CHF's tagline is "Serving children in need...across America and around the world." Excerpts from CHF's mission and philosophy are shown below:
First, we take a highly relational approach when working with needy children. We endeavor to build trust relationships with needy families through the home delivery of food...
Second, we are a values-based organization. Our commitment to biblical values compels us to work with the local church wherever possible in an effort to move children and families away from a dependency on man to meet their needs, to a dependency on God. Our core values of integrity and accountability penetrate our entire mission...
Finally...we are passionate about our mission to serve children in need...By reaching out to needy children and introducing them to a God who loves them and cares for them, we seek to bring real hope to the next generation.
The charity is a member of an Evangelical Christian council and relies on individual volunteers, corporations, and ministry partners to carry out its work. In addition to assembling and distributing Food Paks (that's really how they spell "packs"), CHF has also helped to bring clothing, school supplies, educational opportunities, and toys to needy children around the world.
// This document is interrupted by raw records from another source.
| Volume expansion, first order (10⁻⁶/K) | 102.4 | ±27.1 | supercell, mesh and strain; the two theories; the potential against DFT |
| Volume expansion, quasi-harmonic over volume (10⁻⁶/K) | 129.3 | ±29.7 | the two theories; the fit's range; the potential against DFT |
| Grüneisen parameter, αBV/Cv | 1.31 | ±0.34 | supercell, mesh and strain; the two theories; the potential against DFT |
| Cp (J/(K mol of atoms)) | 24.62 | ±0.51 | supercell, mesh and strain; the expansion's bar |
| Vibrational entropy (J/(K mol of atoms)) | 36.77 | ±0.25 | supercell, mesh and strain; the potential against DFT |
| Static bulk modulus (GPa) | 24.5 | ±0.7 | supercell, mesh and strain; the potential against DFT |
| Bulk modulus, quasi-harmonic over volume (GPa) | 20.6 | ±1.4 | the fit's range; the potential against DFT |
| Cp (J/(g K)) | 0.714 | ±0.015 | supercell, mesh and strain; the expansion's bar |
| Debye temperature of the hot limit, from the mean square frequency (K) | 313 | not calculated | nothing |

The linear expansion of F3 at 300 K, to first order and in 10⁻⁶/K, is:

| Run | Along a | Along b | Along c | Least principal value | Middle | Greatest |
| --- | --- | --- | --- | --- | --- | --- |
| Main | 37.4 | 38.3 | 26.9 | 21.6 | 34.5 | 46.2 |
| Repeated with other settings | 37.1 | 40.0 | 25.6 | 23.7 | 35.6 | 42.3 |

As a test, six supercells were drawn from the harmonic phonons' own distribution of displacements, with zero-point motion. This is the rms force that the harmonic constants miss in them, as a share of the whole, at the first of 100, 300 and 600 K where it passes 40%. The test's supercell is smaller than the phonons', and has harmonic constants of its own. A large share need not shift an element's mean frequency much.

| T (K) | All atoms of F3 | Li | Na | Cl | Cu | Ag |
| --- | --- | --- | --- | --- | --- | --- |
| 100 | 34% | 46% | 25% | 34% | 40% | 33% |
| 300 | 77% | 65% | 39% | 76% | 93% | 54% |

No bar covers anharmonicity beyond the quasi-harmonic level or the functional's error. The test against DFT enters only as overall ratios of the forces in a fixed cell, and strains nothing, so the potential's error can be far over these bars, most of all in the bulk modulus. For these phonons DFT's structure of F3 was relaxed afresh in the learned potential, which changed it by 1.5% in volume and up to 0.55 Å in an atom's place. The phonons are those of the result, which can differ from the search's structure too. In F3 77% of the rms force at 300 K isn't harmonic, so its values at that temperature and above are rough. For Li in F3 46% of the rms force isn't harmonic at 100 K, so that element's motion is rough from there. No separate long-range electric term is added to the phonons, so the splitting of longitudinal from transverse optical modes is missing at Γ and rough near it. Values above room temperature assume that the phase survives.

Looking through CHF's 2005 annual report, CHF's spends more money in the United States than I would have anticipated. Approximately $33M of $79M (42%) in 2005 program expenses were targeted towards various regions of the US, especially the Western United States (CHF is headquartered near Los Angeles, California). Other sizeable 2005 country expenses were $15M in Indonesia (tsunami relief), $7M in Iraq, $6M in Somalia, and $11M spread among four Latin American countries.